A new Ipsos MORI poll has found that religion still matters to most people in the world.

The global survey looked at the views of over 18,000 people across 24 countries, including the U.K. and U.S.

Seven in 10 of those surveyed said they had a religion but there was a marked difference between Christians and Muslims when it came to the importance they placed on their faith.

In Muslim-majority countries, 94 percent of those with a religion agreed that their faith was important in their lives, compared to 66 percent in Christian-majority countries.

Muslims were far more likely to believe that their religion was the only true path to salvation, liberation or paradise – 61 percent compared to 19 percent in Christian-majority countries.

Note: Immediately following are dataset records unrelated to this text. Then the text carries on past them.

Relaxed structures: HfZrN2

One point defect at a time was put into HfZrN2: N vacancy (next to 6 Zr); Hf vacancy (site 1 of 2); Hf vacancy (site 2 of 2). The perfect cell has 36 atoms. Its lattice was held, and the atoms relaxed.

A neutral N vacancy (next to 6 Zr) in HfZrN2 (P-3m1), 36-atom cell, relaxed in PBEsol (VASP):
{"group": "P31m", "cell": {"a": 5.539, "c": 15.672}, "sites": [["Hf", "1a", 0, 0, 0.8336], ["Hf", "2b", "1/3", "2/3", 0.8346], ["Hf", "3c", 0, 0.3338, 0.0007], ["Hf", "3c", 0, 0.6661, 0.1643], ["N", "1a", 0, 0, 0.0825], ["N", "2b", "1/3", "2/3", 0.0825], ["N", "2b", "1/3", "2/3", 0.5839], ["N", "3c", 0, 0.3317, 0.2449], ["N", "3c", 0, 0.3324, 0.7558], ["N", "3c", 0, 0.6683, 0.4154], ["N", "3c", 0, 0.6684, 0.9177], ["Zr", "1a", 0, 0, 0.3331], ["Zr", "2b", "1/3", "2/3", 0.3322], ["Zr", "3c", 0, 0.345, 0.4985], ["Zr", "3c", 0, 0.6559, 0.6696]]}

A neutral Hf vacancy (site 1 of 2) in HfZrN2 (P-3m1), 36-atom cell, relaxed in PBEsol (VASP):
{"group": "P31m", "cell": {"a": 5.539, "c": 15.672}, "sites": [["Hf", "2b", "1/3", "2/3", 0.166], ["Hf", "3c", 0, 0.3314, 0.8358], ["Hf", "3c", 0, 0.6775, 0.0031], ["N", "1a", 0, 0, 0.4163], ["N", "1a", 0, 0, 0.9174], ["N", "2b", "1/3", "2/3", 0.4137], ["N", "2b", "1/3", "2/3", 0.9193], ["N", "3c", 0, 0.3342, 0.5834], ["N", "3c", 0, 0.3471, 0.0798], ["N", "3c", 0, 0.6514, 0.2476], ["N", "3c", 0, 0.6661, 0.7556], ["Zr", "1a", 0, 0, 0.6681], ["Zr", "2b", "1/3", "2/3", 0.6681], ["Zr", "3c", 0, 0.3219, 0.3288], ["Zr", "3c", 0, 0.6688, 0.4989]]}

A neutral Hf vacancy (site 2 of 2) in HfZrN2 (P-3m1), 36-atom cell, relaxed in PBEsol (VASP):
{"group": "P-31m", "cell": {"a": 5.539, "c": 15.672}, "sites": [["Hf", "2c", "1/3", "2/3", 0], ["Hf", "6k", 0, 0.3232, 0.1621], ["N", "2e", 0, 0, 0.2453], ["N", "4h", "1/3", "2/3", 0.2434], ["N", "6k", 0, 0.334, 0.4154], ["N", "6k", 0, 0.3472, 0.9157], ["Zr", "1b", 0, 0, 0.5], ["Zr", "2d", "1/3", "2/3", 0.5], ["Zr", "6k", 0, 0.3309, 0.6692]]}
Relaxed structures: Mn3FeGe4

Hydrostatic pressure was applied to Mn3FeGe4. The atoms and the lattice relaxed at each pressure.

Mn3FeGe4 (R3), at 2 GPa, spin-polarized, relaxed in PBE (GPAW):
{"group": "R3", "cell": {"a": 6.683, "c": 8.15}, "sites": [["Fe", "3a", 0, 0, 0.1351], ["Ge", "3a", 0, 0, 0.8448], ["Ge", "9b", 0.1059, 0.7099, 0.0521], ["Mn", "9b", 0.0167, 0.257, 0.6212]]}

Mn3FeGe4 (R3), at 4 GPa, spin-polarized, relaxed in PBE (GPAW):
{"group": "R3", "cell": {"a": 6.655, "c": 8.118}, "sites": [["Fe", "3a", 0, 0, 0.1357], ["Ge", "3a", 0, 0, 0.8449], ["Ge", "9b", 0.1058, 0.7097, 0.0521], ["Mn", "9b", 0.0172, 0.2572, 0.621]]}

Mn3FeGe4 (R3), at 6 GPa, spin-polarized, relaxed in PBE (GPAW):
{"group": "R3", "cell": {"a": 6.63, "c": 8.09}, "sites": [["Fe", "3a", 0, 0, 0.1363], ["Ge", "3a", 0, 0, 0.8451], ["Ge", "9b", 0.1057, 0.7096, 0.052], ["Mn", "9b", 0.0176, 0.2574, 0.6209]]}
Relaxed point defects in InAl4N5 (I-4)

Each is one defect in a periodic cell, named by the atoms that it adds and removes. Nearby atoms may have rearranged, and its site needn't be the most stable one. Unless it was free, the lattice is the bulk crystal's, which may come from another functional.

One interstitial H atom (Al16HIn4N20, net moment 0.9 μB), relaxed in r2SCAN with the lattice free:
41
Lattice="-0.0004 -7.1069 4.5054 7.1116 0.0203 4.5369 -7.0967 0.0046 4.5133" pbc="T T T"
Al 0.702 -2.168 2.275
Al -2.134 -0.693 2.255
N -0.771 -1.534 3.282
N -3.519 -0.009 3.381
N 2.027 -2.744 3.528
Al 1.339 -4.204 4.477
Al -1.363 -2.834 4.539
In 0.027 0.007 4.545
In 7.096 0 4.543
Al -4.229 -1.383 4.554
Al 2.888 -1.385 4.561
N 2.631 -5.364 5.299
N -2.737 -1.989 5.542
N 4.395 -1.96 5.537
N 0.029 -3.528 5.674
N -1.521 -6.296 5.789
N -5.551 -0.788 5.809
N 1.574 -0.777 5.795
Al 2.17 -6.428 6.84
Al -0.666 -4.924 6.79
In -3.532 -3.549 6.782
In 3.582 -3.52 6.833
Al 0.74 -2.147 6.815
Al -2.144 -0.683 6.792
N -6.311 -5.566 7.747
N 0.815 -5.536 7.802
N -0.771 -1.533 7.785
N 3.579 -7.092 7.931
N -1.975 -4.325 8.04
N 5.167 -4.312 8.105
N 2.013 -2.699 8.106
Al -2.765 -5.728 9.009
Al 1.416 -4.219 9.049
Al -1.36 -2.838 9.049
Al 4.278 -5.685 9.063
H -4.831 -6.098 9.2
N 2.788 -5.071 10.056
N 0.022 -3.531 10.187
N -1.527 -6.296 10.306
Al 2.191 -6.392 11.277
Al -0.691 -4.91 11.313

Relaxed structures: TaRh

In TaRh, every Ta atom was replaced by Zr, Nb or Hf. Each began in the structure of TaRh, and the atoms and the lattice relaxed within its symmetry.

TaRh (P4/mmm), relaxed in TM (VASP):
{"group": "P4/mmm", "cell": {"a": 2.852, "c": 3.829}, "sites": [["Rh", "1d", 0.5, 0.5, 0.5], ["Ta", "1a", 0, 0, 0]]}

TaRh (P4/mmm), relaxed in optB88-vdW (SIESTA):
{"group": "P4/mmm", "cell": {"a": 2.875, "c": 3.861}, "sites": [["Rh", "1d", 0.5, 0.5, 0.5], ["Ta", "1a", 0, 0, 0]]}

HfRh (P4/mmm), relaxed in optB88-vdW (SIESTA):
{"group": "P4/mmm", "cell": {"a": 3.202, "c": 3.408}, "sites": [["Hf", "1a", 0, 0, 0], ["Rh", "1d", 0.5, 0.5, 0.5]]}

HfRh (P4/mmm), held on the lattice of TaRh, relaxed in PBEsol (GPAW):
{"group": "P4/mmm", "cell": {"a": 2.844, "c": 3.822}, "sites": [["Hf", "1a", 0, 0, 0], ["Rh", "1d", 0.5, 0.5, 0.5]]}

HfRh (P4/mmm), held on the lattice of TaRh, relaxed in r2SCAN (VASP):
{"group": "P4/mmm", "cell": {"a": 2.859, "c": 3.834}, "sites": [["Hf", "1a", 0, 0, 0], ["Rh", "1d", 0.5, 0.5, 0.5]]}

HfRh (P4/mmm), held on the lattice of TaRh, relaxed in TM (VASP):
{"group": "P4/mmm", "cell": {"a": 2.852, "c": 3.828}, "sites": [["Hf", "1a", 0, 0, 0], ["Rh", "1d", 0.5, 0.5, 0.5]]}

HfRh (P4/mmm), held on the lattice of TaRh, relaxed in optB88-vdW (SIESTA):
{"group": "P4/mmm", "cell": {"a": 2.875, "c": 3.861}, "sites": [["Hf", "1a", 0, 0, 0], ["Rh", "1d", 0.5, 0.5, 0.5]]}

In the U.S., 32 percent said their faith or religion was the only true path.

They were also more likely to say that their faith or religion was a key motivator in giving time and money to people in need – 61 percent compared to 24 percent in primarily Christian societies.

Overall, 30 percent said that their religion motivated them to give their time or money to people in need, while more than half (52 percent) said that their religion made no difference to their giving because they saw it as important in any case.

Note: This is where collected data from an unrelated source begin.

Relaxed structures from a DFT study of Cl on O's site in amorphous In-Ga-Zn oxide (In:Ga:Zn = 1:3:2)

They can include metastable forms and reference structures, such as a clean host or a free molecule. Learned potentials proposed many of the starting structures, and made any amorphous part.

A periodic cell (Ga36In12O96Zn24), relaxed in r2SCAN:
168
Lattice="12.808 0 0 0 12.808 0 0 0 12.808" pbc="T T T"
Zn 3.146 10.615 0.009
Zn 8.344 7.724 0.146
Ga 1.769 7.815 0.25
Ga 4.768 4.694 0.302
O 1.539 9.645 0.258
O 10.548 1.655 0.391
O 0.578 2.96 0.417
O 7.935 12.716 0.429
O 10.314 7.739 0.822
O 4.744 9.56 0.779
Ga 8.174 10.966 0.842
In 1.551 1.004 0.886
O 9.88 4.336 0.95
O 5.039 6.404 1.113
O 5.192 0.292 1.201
O 7.779 2.473 1.211
In 10.992 12.464 1.346
O 12.096 10.614 1.396
O 2.65 12.013 1.464
Ga 6.92 0.851 1.621
O 5.305 3.527 1.589
Zn 9.901 6.024 1.76
Ga 9.806 2.634 1.879
O 2.31 7.566 2.014
O 8.011 6.957 2.124
O 9.544 10.928 2.094
Ga 0.472 3.525 2.201
Zn 0.974 11.181 2.174
O 0.076 0.242 2.264
In 10.88 9.216 2.317
O 7.09 10.446 2.257
O 2.055 2.519 2.413
Ga 6.159 6.661 2.517
Ga 4.078 12.459 2.544
Ga 5.417 9.704 2.555
O 10.014 0.855 2.839
O 11.62 2.997 2.904
Zn 6.974 3.465 2.925
O 0.7 5.113 3.041
O 12.299 7.866 2.982
In 3.902 3.083 3.064
Zn 2.456 5.97 3.199
Ga 1.239 8.37 3.29
O 7.048 0.726 3.422
O 5.753 8.153 3.447
O 4.471 10.953 3.492
O 8.803 3.07 3.572
O 10.084 5.801 3.722
O 3.838 0.986 3.82
O 3.969 5.055 3.797
O 6.763 5.453 3.817
O 1.299 10.118 3.753
Ga 8.319 10.571 3.751
O 9.553 9.138 3.945
In 11.994 1.076 3.979
Ga 8.377 6.457 4.02
Ga 8.745 1.114 4.299
In 12.236 6.199 4.348
O 5.593 3.05 4.397
Zn 10.433 3.781 4.41
O 1.611 7.162 4.676
Zn 5.726 1.173 4.933
O 8.867 12.018 4.905
O 12.058 11.959 4.94
O 0.898 1.833 5.006
Ga 5.395 4.815 5.141
Ga 2.495 0.99 5.174
O 7.037 10.277 5.154
O 10.411 1.808 5.291
Ga 0.767 11.013 5.3
O 2.326 11.992 5.483
O 8.236 7.407 5.595
Ga 9.798 8.447 5.635
Zn 6.276 8.516 5.598
O 4.311 8.798 5.645
O 11.696 4.559 5.728
O 11.459 7.655 5.705
In 4.093 10.791 5.669
O 7.624 1.183 5.965
Zn 10.504 11.624 5.982
O 5.402 12.4 6.129
Ga 7.271 11.913 6.158
Zn 0.285 3.189 6.252
In 3.041 7.252 6.278
O 6.768 4.553 6.452
O 4.43 5.683 6.504
O 3.606 1.592 6.554
Zn 7.506 2.869 6.812
O 0.587 9.931 6.75
O 9.935 9.899 6.751
Ga 12.648 8.257 6.94
Ga 10.526 1.713 7.105
O 1.803 3.843 7.248
O 1.118 7.015 7.346
Zn 10.703 4.894 7.452
O 6.452 7.886 7.57
O 10.362 12.771 7.591
O 12.191 2.18 7.695
Ga 4.092 0.137 7.774
O 9.45 3.088 7.839
O 9.842 6.583 7.823
O 3.696 11.162 7.903
O 7.576 11.327 7.91
Ga 2.88 2.628 7.998
Ga 8.06 7.128 8.068
In 5.658 5.006 8.194
Zn 1.051 5.275 8.21
O 3.413 7.972 8.197
Ga 9.016 10.277 8.296
O 11.98 8.652 8.623
Zn 0.328 10.358 8.746
O 6.894 3.105 8.79
O 12.078 4.693 8.813
Ga 5.083 7.961 8.831
O 5.416 0.613 8.938
O 2.681 0.993 8.858
O 4.241 3.491 8.94
O 8.861 8.599 9.126
O 7.467 5.82 9.214
Ga 10.552 7.677 9.188
Zn 1.781 7.816 9.251
Ga 11.059 12.661 9.313
Ga 8.561 2.619 9.444
Ga 12.118 2.917 9.417
O 12.789 12.09 9.42
Zn 6.953 12.34 9.485
Ga 3.471 10.385 9.583
Ga 5.475 2.295 9.654
O 9.962 11.11 9.661
O 5.035 6.337 9.834
O 1.792 9.642 9.78
O 8.35 0.84 9.895
O 1.549 6.007 9.972
O 5.015 9.399 9.963
O 10.941 1.539 10.149
In 1.53 0.386 10.501
O 0.761 2.49 10.495
O 10.981 6.837 10.731
Zn 12.605 5.609 10.792
Zn 3.327 5.93 10.758
Ga 6.868 6.136 10.949
O 3.32 11.587 11.079
O 8.71 3.185 11.216
O 6.323 11.671 11.202
O 11.373 4.162 11.288
Zn 6.42 9.798 11.268
O 5.777 1.947 11.411
Ga 9.986 10.424 11.368
O 11.547 9.506 11.56
In 9.181 0.924 11.778
Zn 2.079 3.196 11.803
O 6.099 4.724 11.844
In 4.765 0.194 11.865
Ga 9.706 4.643 11.911
O 8.547 6.091 11.872
O 3.25 7.561 11.95
O 6.477 7.845 11.9
O 2.883 1.368 12.036
Zn 11.923 2.463 12.084
O 3.193 4.646 12.221
Ga 11.534 7.794 12.207
O 10.304 11.996 12.198
O 0.487 12.615 12.241
O 8.452 9.732 12.256
Zn 0.1 10.727 12.293
Zn 7.018 3.118 12.357
O 0.287 6.914 12.478
Ga 4.815 7.884 12.794

Relaxed structures: Ge/Ge0.9375Sn0.0625 on Si0.75Ge0.25(110)

Each layer is strained to the substrate's lattice, and an alloy is one quasirandom cell.

Bulk Ge0.9375Sn0.0625, strained in its (110) plane (30 Ge and 2 Sn atoms), relaxed in r2SCAN+rVV10:
32
Lattice="7.7584 0 0 0 10.972 0 0 0 8.2543" pbc="T T T"
Ge 0.005 0.026 1.033
Ge 3.875 0.05 1.048
Ge 1.956 4.055 1.048
Ge 5.799 4.067 1.047
Ge 3.857 5.488 1.03
Ge 1.955 9.598 1.043
Ge 0.015 5.41 1.123
Ge 5.804 9.606 1.054
Ge 5.817 8.176 3
Ge 0.015 1.37 3.084
Ge 3.866 1.361 3.086
Ge 5.801 2.744 3.094
Ge 1.958 2.765 3.084
Ge 0.021 6.813 3.073
Ge 3.862 6.807 3.077
Ge 1.946 8.257 3.093
Ge 1.955 4.073 5.141
Ge 5.801 4.068 5.141
Ge 7.755 5.442 5.06
Ge 1.96 9.61 5.141
Sn 5.809 9.572 5.148
Ge 0.081 0.1 5.159
Ge 3.807 0.125 5.152
Ge 3.88 5.515 5.159
Ge 0.015 1.368 7.236
Ge 3.866 1.376 7.239
Ge 1.938 2.791 7.233
Ge 5.822 2.77 7.221
Sn 0.017 6.794 7.235
Ge 3.852 6.817 7.24
Ge 2.017 8.339 7.216
Ge 5.73 8.255 7.329

A superlattice of the two layers (124 Ge and 4 Sn atoms), relaxed in r2SCAN:
128
Lattice="7.7584 0 0 0 10.972 0 0 0 32.7378" pbc="T T T"
Ge 0.002 0.029 0.981
Ge 3.875 0.071 1.018
Ge 5.797 4.069 1.009
Ge 3.864 5.498 1.009
Ge 1.958 9.611 1.001
Ge 1.957 4.057 1.06
Ge 0.007 5.417 1.145
Ge 5.798 9.619 1.06
Ge 7.752 1.342 3.037
Ge 3.88 6.84 3.039
Ge 1.941 8.251 3.029
Ge 3.883 1.338 3.085
Ge 1.947 2.729 3.082
Ge 5.808 2.75 3.052
Ge 7.755 6.844 3.09
Ge 5.815 8.256 3.07
Ge 7.755 0.012 5.076
Ge 1.936 4.096 5.088
Ge 5.821 4.097 5.078
Ge 0 5.51 5.112
Ge 3.878 5.504 5.075
Ge 1.934 9.571 5.077
Ge 5.822 9.569 5.106
Ge 3.88 10.966 5.101
Ge 0 1.35 7.108
Ge 3.878 1.348 7.118
Ge 1.94 2.758 7.116
Ge 5.818 2.759 7.11
Ge 0.001 6.832 7.139
Ge 3.877 6.832 7.113
Ge 1.937 8.242 7.115
Ge 5.82 8.236 7.129
Ge 0 0.016 9.143
Ge 3.879 0.016 9.149
Ge 1.941 4.088 9.147
Ge 5.817 4.089 9.146
Ge 3.877 5.498 9.144
Ge 1.94 9.579 9.146
Ge 5.818 9.579 9.147
Ge 0.001 5.493 9.157
Ge 0 1.349 11.177
Ge 3.879 1.348 11.178
Ge 1.941 2.756 11.175
Ge 5.817 2.756 11.179
Ge 0.001 6.832 11.177
Ge 3.878 6.831 11.177
Ge 1.94 8.244 11.179
Ge 5.819 8.238 11.167
Ge 3.881 0.013 13.206
Ge 7.756 0.014 13.21
Ge 1.941 4.086 13.206
Ge 5.818 4.087 13.214
Ge 0.001 5.494 13.2
Ge 3.879 5.498 13.212
Ge 1.94 9.58 13.212
Ge 5.819 9.578 13.185
Ge 3.885 1.338 15.241
Ge 1.941 2.735 15.225
Ge 3.882 6.841 15.241
Ge 7.756 6.84 15.213
Ge 1.938 8.245 15.244
Ge 5.821 8.251 15.207
Ge 7.754 1.338 15.251
Ge 5.819 2.756 15.252
Ge 1.938 4.088 17.233
Ge 0.012 5.497 17.224
Ge 5.823 9.572 17.237
Ge 0.002 0.016 17.298
Ge 3.878 0 17.27
Ge 5.823 4.099 17.281
Ge 3.869 5.492 17.263
Ge 1.936 9.57 17.287
Ge 5.818 8.164 19.2
Ge 0.019 1.382 19.32
Ge 3.863 1.374 19.272
Ge 1.951 2.793 19.278
Ge 5.81 2.757 19.312
Ge 0.026 6.809 19.254
Ge 3.859 6.803 19.309
Ge 1.945 8.255 19.338
Ge 7.755 5.434 21.244
Ge 3.81 0.147 21.35
Sn 5.806 9.578 21.342
Ge 0.081 0.106 21.385
Ge 1.959 4.073 21.353
Ge 5.799 4.066 21.362
Ge 3.881 5.516 21.386
Ge 1.966 9.625 21.366
Ge 3.868 1.382 23.446
Ge 1.937 2.794 23.446
Ge 5.824 2.776 23.442
Sn 0.017 6.798 23.422
Ge 2.017 8.345 23.432
Ge 0.014 1.373 23.456
Ge 3.853 6.825 23.456
Ge 5.732 8.265 23.532
Ge 0.005 0.031 25.502
Ge 3.875 0.054 25.507
Ge 1.956 4.06 25.514
Ge 5.801 4.08 25.513
Ge 3.857 5.496 25.498
Ge 1.954 9.602 25.509
Ge 5.805 9.61 25.519
Ge 0.019 5.423 25.579
Ge 0.012 1.375 27.547
Ge 3.869 1.364 27.546
Ge 0.02 6.823 27.537
Ge 3.863 6.816 27.541
Ge 5.816 8.188 27.475
Ge 1.958 2.768 27.552
Ge 5.802 2.752 27.554
Ge 1.947 8.264 27.556
Ge 7.755 5.452 29.529
Ge 0.081 0.104 29.62
Ge 3.81 0.13 29.616
Ge 1.954 4.084 29.606
Ge 5.802 4.076 29.597
Ge 3.881 5.522 29.617
Ge 1.961 9.616 29.6
Sn 5.81 9.569 29.641
Ge 0.018 1.383 31.684
Ge 3.86 1.394 31.695
Ge 1.935 2.817 31.705
Ge 5.822 2.778 31.671
Sn 0.022 6.788 31.723
Ge 3.847 6.815 31.698
Ge 2.017 8.343 31.67
Ge 5.729 8.246 31.828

Globally, faith was found to be important to young people. Almost three-quarters (73 percent) of under-35s said their religion or faith was important in their life.

“Religious faith is there in every age group. It’s not tailing off amongst younger people,” said Tony Blair, a practicing Catholic and patron of the Tony Blair Faith Foundation, on Tuesday.

“What we found is that young people … have actually strong values and very often very strong religious faith. One of the mistakes I think we can easily make, particularly from my generation that grew up essentially with the notion that as society prospered there would be less religion, is that actually religious faith is alive and well and kicking,” he added.

Addressing globalization, Blair noted, “I think for the young people … it’s really interesting for them to have an encounter with people of different faiths. We find … that contrary to concerns of some parents – which is that by having an exchange with someone of a different faith you lose the strength of your own faith – we find exactly the opposite, that they find their own faith enriched but they also have an understanding of the other.”

A third of all respondents across the 24 countries said they had no or almost no friends or acquaintances from any religion other than their own while 31 percent said at least half of their acquaintances were of a different faith.

In other findings, 65 percent of those surveyed in the U.S. said they believe religion provides the common values and ethical foundations that diverse societies need to thrive in the 21st century.

The results were welcomed by Blair.

“This survey shows how much religion matters and that no analysis of the contemporary world, political or social, is complete without understanding the relationship between faith and globalization," he said.

“Inter-faith dialogue and action today is not just an interesting but peripheral minor subject, it is the essence, central to creating greater social cohesion and harmony.”